Opinion
No. 26906.
December 1, 1924.
Appeal from Twenty-Fifth Judicial District Court, Parish of Tangipahoa; Robert S. Ellis, Judge.
Victoria Rogers was convicted of manufacturing intoxicating liquor for beverage purposes, after indictment of herself and others for said offense, and she appeals. Affirmed.
W.B. Kemp, of Amite, for appellant.
Percy Saint, Atty. Gen., M.J. Allen, Dist. Atty., of Amite, and Percy T. Ogden, Asst. Atty. Gen. (J. Bernard Cocke, of New Orleans, of counsel), for the State.
The defendant was indicted by the grand jury for a misdemeanor, viz. manufacturing intoxicating liquor for beverage purposes. She was arraigned, tried, and convicted of the offense charged and was released on bond to appear in court on a fixed date for sentence. On the day fixed the sentence was deferred until further notice. More than 1 year thereafter the defendant came into court and on her own motion and the motion of the district attorney, she was called to the bar to be sentenced; and the court sentenced her to imprisonment in the parish jail for 60 days, and to pay a fine of $500, and the cost of the prosecution, or, in default of the payment of the fine and costs, to an additional term of imprisonment in the parish jail for 1 year. From the judgment and sentence, she appealed.
There is one bill of exceptions in the record. It was reserved to the overruling by the court of defendant's motion for a new trial. The motion was filed after sentence had been imposed, and more than a year after trial and conviction. Only one ground is alleged in the motion as a reason why defendant should be granted a new trial, viz. that defendant's counsel was not notified of the court's intention to sentence his client. In the bill of exceptions, however, counsel has incorporated an additional reason, viz. that defendant was sentenced while the court was in vacation. As this ground was not alleged in the motion for a new trial, it was not presented to and passed upon by the lower court and it is, therefore, not reviewable here. However, the judge, in his per curiam, refers to it, and we think it proper to hereinafter quote the law authorizing trials of misdemeanors in the district courts, in or out of term time.

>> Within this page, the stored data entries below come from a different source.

a free-standing (001) film of 6 cation layers cut from antipolar orthorhombic (Pbca) HfO2, indexed on a 10.0 × 5.2 × 5.0 Å cell, at -3% biaxial strain, bare
functional: PBEsol on r2SCAN+rVV10 geometries
remark: not checked against measurements
surface formation energy (mean of both faces, relative to the equally strained crystal): 1.85 J m⁻²
ΔE vs. unstrained bulk m-phase (P21/c): 610.5 meV per cation
total energy of the uncleaved crystal at matching strain relative to that of undeformed monoclinic bulk (space group P21/c): 138.6 meV per cation
abs. face-to-face vacuum-level offset: 0.00 eV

There is no law in this state and our attention has not been directed to any law in other jurisdictions which requires the giving of notice to a defendant's counsel of the court's intention to impose sentence upon a person convicted of a misdemeanor.
Motions for new trial must be filed within a reasonable time after the verdict or conviction, except where the court, in its discretion, may grant additional delay. No application for further time was made in this case, and the motion for a new trial was filed more than 1 year and 4 months after trial and conviction. Moreover, this court has repeatedly held that a motion for a new trial comes too late if it is applied for after sentence has been imposed. State v. Offutt, 38 La. Ann. 364; State v. Smith, 46 La. Ann. 1433, 16 So. 372; State v. Torris, 138 La. 463, 70 So. 475; State v. Coleman, 141 La. 166, 74 So. 892; State v. Whittaker, 152 La. 611, 93 So. 918.
The authority of the court to try and dispose of misdemeanors or minor offenses in or out of term time is found in section 42 of article 7 of the Constitution of 1921, from which we quote the following:
"The district judges shall have authority to try at any time misdemeanors, and, when the jury is waived by the defendant, all cases not capital or necessarily punishable at hard labor, and to receive pleas of guilty in all cases less than capital."
Prior to the adoption of the Constitution of 1921, the authority of the district court to try misdemeanors in or out of term time was conferred by article 117 of the Constitution of 1898, and by Act No. 163 of 1898.
For these reasons, the judgment and sentence appealed from are affirmed.